BLOOMINGTON, Ind. (Inside INdiana Business) — The Eskenazi Museum of Art at Indiana University received two major gifts this week.

A total of $6 million was donated to the museum to support its goal of engaging students and the public with original works of art. 

A couple known in Bloomington for being “champions of photographic art,” Martha and David Moore have gifted $1 million for a new study room of prints, drawings and photographs.
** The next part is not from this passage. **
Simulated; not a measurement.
{"formula": "FrAmO2(NO3)3", "space_group": "R-3c", "property": "relaxed structure and formation energy", "method": {"name": "r²SCAN", "program": "dft", "known_error": "On compounds of Pa to Cm in our tests, with or without rVV10, it missed over 50 measured formation enthalpies by 0.07 to 0.08 eV per atom and 147 volumes by 2.2% on average."}, "notes": ["DFT took every step of the relaxation. No distortion of lower symmetry was looked for, except any that an order of spins or orbitals brings, so the crystal may be unstable against one.", "The values with spin–orbit coupling rest on a further run, with no atom moved and the spins started along c. All the others leave it out. With Pa to Cm we haven't tested the coupling's effect on the formation energy against measurement, and it can differ much between functionals and between programs.", "The hull is built from a list of measured and predicted phases of these elements, in the same method. Most of those were relaxed by a learned potential and then loosely by DFT, which in a few left the potential's cell as it was.", "The density takes Am's mass number as 243.", "A label such as O1 counts that element's sites, in the structure's order.", "Our list of phases has no other structure of this formula, so none was compared.", "Nearly all the compounds of Am and Fr from which the hull is built are copies of like elements' compounds, so a missing competing phase is likelier than usual.", "A partly filled 5f shell has several states in r²SCAN, and a calculation can end in one that is up to 0.1 eV per atom above the lowest, with another gap and another ranking of the magnetic orders. In our tests against measurement, r²SCAN bound trivalent americium too weakly, by about 0.8 eV for each Am atom, and tetravalent by 0.4. So it can make americium divalent where it really isn't.", "The moments on americium are the spins alone, without the orbital moment. In trivalent americium, the usual kind, the orbital moment cancels the spin, so americium may really have no moment.", "Francium and americium have no stable isotopes, so this crystal is radioactive.", "With spin–orbit coupling a gap in r²SCAN is usually too narrow, so it needn't be nearer the real one than the gap without.", "r²SCAN can choose the wrong magnetic order, or give one to a crystal that really has none."], "caution": "Some of these results are doubtful; see the notes after them.", "values": {"formation_energy_eV_per_atom": -1.053, "energy_above_hull_meV_per_atom": 0, "band_gap_eV": 2.35, "gap_is_direct": false, "least_direct_gap_eV": 2.36, "density_g_per_cm3": 4.21, "volume_Å3_per_atom": 16.85, "magnetic_order": "ferromagnetic", "kind_of_order_is_decided_in_this_method": false, "net_moment_μB_per_formula_unit": 3.0, "formation_energy_with_spin_orbit_eV_per_atom": -1.083, "band_gap_with_spin_orbit_eV": 2.05, "dimensions_of_bonding": 3, "is_polar": false, "nearest_neighbours_Å": {"N–O": 1.22, "Am–O": 1.72, "Fr–O": 3.26}, "neighbours": {"Fr": "14 O (2 at 3.26, 6 at 3.33 and 6 at 3.53 Å)", "Am": "8 O (2 at 1.72 and 6 at 2.46 Å, the nearest two 180° apart) [distorted AmO₈ hexagonal bipyramid]", "N": "3 O (1 at 1.22 and 2 at 1.27 Å)", "O1": "1 Am at 1.72 Å and 1 Fr at 3.26 Å", "O2": "1 N at 1.22 Å and 2 Fr at 3.33 Å", "O3": "1 N at 1.27 Å, 1 Am at 2.46 Å and 1 Fr at 3.53 Å"}, "shortest_distances_of_other_pairs_Å": {"Fr–N": 3.79}, "lowest_mixture_of_other_formulas": [{"formula": "Fr2AmO2(NO3)4", "space_group": "P2_1/c", "share_of_atoms": 0.656, "formation_energy_eV_per_atom": -1.042, "structure_is_by_analogy": true}, {"formula": "Am(NO3)3", "space_group": "P2_1/c", "share_of_atoms": 0.271, "formation_energy_eV_per_atom": -0.911, "structure_is_by_analogy": true}, {"formula": "O2", "space_group": "C2/m", "share_of_atoms": 0.042, "formation_energy_eV_per_atom": -0.028, "structure_is_from": "the Materials Project"}, {"formula": "AmO2", "space_group": "Fm-3m", "share_of_atoms": 0.031, "formation_energy_eV_per_atom": -3.092}], "energy_above_that_mixture_meV_per_atom": -24}, "structure": {"cell": {"a": 9.685, "c": 19.919}, "sites": [["Fr", "6b", 0, 0, 0], ["Am", "6a", 0, 0, 0.25], ["N", "18e", 0.2982, 0, 0.25], ["O", "12c", 0, 0, 0.1634], ["O", "18e", 0.4237, 0, 0.25], ["O", "36f", 0.0409, 0.5024, 0.9134]], "relaxed_in": "r²SCAN", "before_relaxation": {"source": "a guess, made by putting other elements into another crystal's structure, with its cell estimated from like compounds, by learned potentials and a fit to DFT's volumes", "space_group": "R-3c", "cell": {"a": 9.896, "c": 20.007}, "sites": [["Fr", "6b", 0, 0, 0], ["Am", "6a", 0, 0, 0.25], ["N", "18e", 0.2957, 0, 0.25], ["O", "12c", 0, 0, 0.1603], ["O", "18e", 0.4194, 0, 0.25], ["O", "36f", 0.0443, 0.5041, 0.9117]]}}, "notes_on_the_results": {"notes": ["The lowest orders that were compared lie within 1 meV per magnetic atom of each other, so in this method the crystal would order only below about 10 K, if at all, unless other pairs of spins couple more strongly.", "Through its 8 O, Am shares edges with 3 N. Through its 3 O, N shares an edge with 1 Am. That count leaves out Fr.", "The formation energy is relative to bcc Fr (a calculated form, as the solid has never been made), distorted double hcp Am (antiferromagnetic in r²SCAN, unlike the real metal), N₂ molecules and O₂ molecules.", "The relaxed crystal is itself among the listed phases, one built by analogy with a form of CsUN₃O₁₁.", "The magnetic order is undecided, since the lowest states are too close to rank with confidence.", "The band gap is indirect, from Γ to the zone-boundary point k = (0, 0.5, 1). Both edges of the gap belong to the majority spin. The least direct gap within one spin lies at a point near k = (0, 0.35, 0.19). r²SCAN puts the filled 5f levels of americium too high and the empty ones too low, so the real gap may be much wider than r²SCAN's, as it was by 1.5 to 2 eV in our tests of three dioxides. Here k is in the reciprocal axes of the conventional cell."]}, "run_times": {"relaxation_and_ground_state": ["r²SCAN single point, 13 runs (spin-polarised): from 31 s (32 atoms, 3×3×3 k-mesh) to 4.4 min (64 atoms, 48 k-points) on 16 vCPUs (Intel Xeon), summing to 26 min.", "r²SCAN single point, 4 runs (32 atoms, 16 k-points, light settings): from 11 s to 73 s (spin-polarised) on 4 vCPUs, summing to 2.9 min.", "r²SCAN relaxation (32 atoms, 3×3×3 k-mesh, spin-polarised, 7 steps): 1.7 min on 16 vCPUs (Intel Xeon).", "r²SCAN single point with band energies, 3 runs (32 atoms, spin-polarised): from 70 s (96 k-points, bands at 27 k-points) to 90 s (16 k-points, bands at 14 k-points) on 16 vCPUs (Intel Xeon), summing to 4.0 min.", "r²SCAN+SOC single point with band energies, 2 runs (32 atoms, 16 k-points): 4.0 min (bands at 14 k-points) and 55 min (with a search for the band edges over many further k-points) on 16 vCPUs (Intel Xeon).", "Together these used 24 vCPU-hours."]}}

The room will be named the Martha and David Moore Prints, Drawings, and Photographs Study.

The center will create a 1,500-square-foot gallery, the museum’s first space devoted to the exhibition of works on paper and compact storage, and an expanded study room.

The Martha and David Moore Prints, Drawings, and Photographs Study will be available to students, faculty, and the public upon request when the museum reopens Nov. 7.

Bloomington residents and entrepreneurs Kimberly and John Simpson have donated an estate gift of $5 million to the museum for a new center of education. In honor of the gift, the center will be named the Kimberly and John Simpson Center for Education. 

“The new Simpson Center for Education will play an essential role in providing IU students, other members of the IU community and the general public with unprecedented opportunities to interact with the Eskenazi Museum’s acclaimed art collections and other priceless artifacts,” said IU President Michael McRobbie in a statement. “We are deeply grateful for Kim’s and John’s extraordinary generosity in supporting this important new center and furthering the educational and engagement missions of one of the world’s premier university art museums.”

The center is one of several new spaces for learning and engagement that have been established as part of a major $30 million renovation of the Eskenazi Museum, which began in 2017. A grand reopening celebration is scheduled for next month.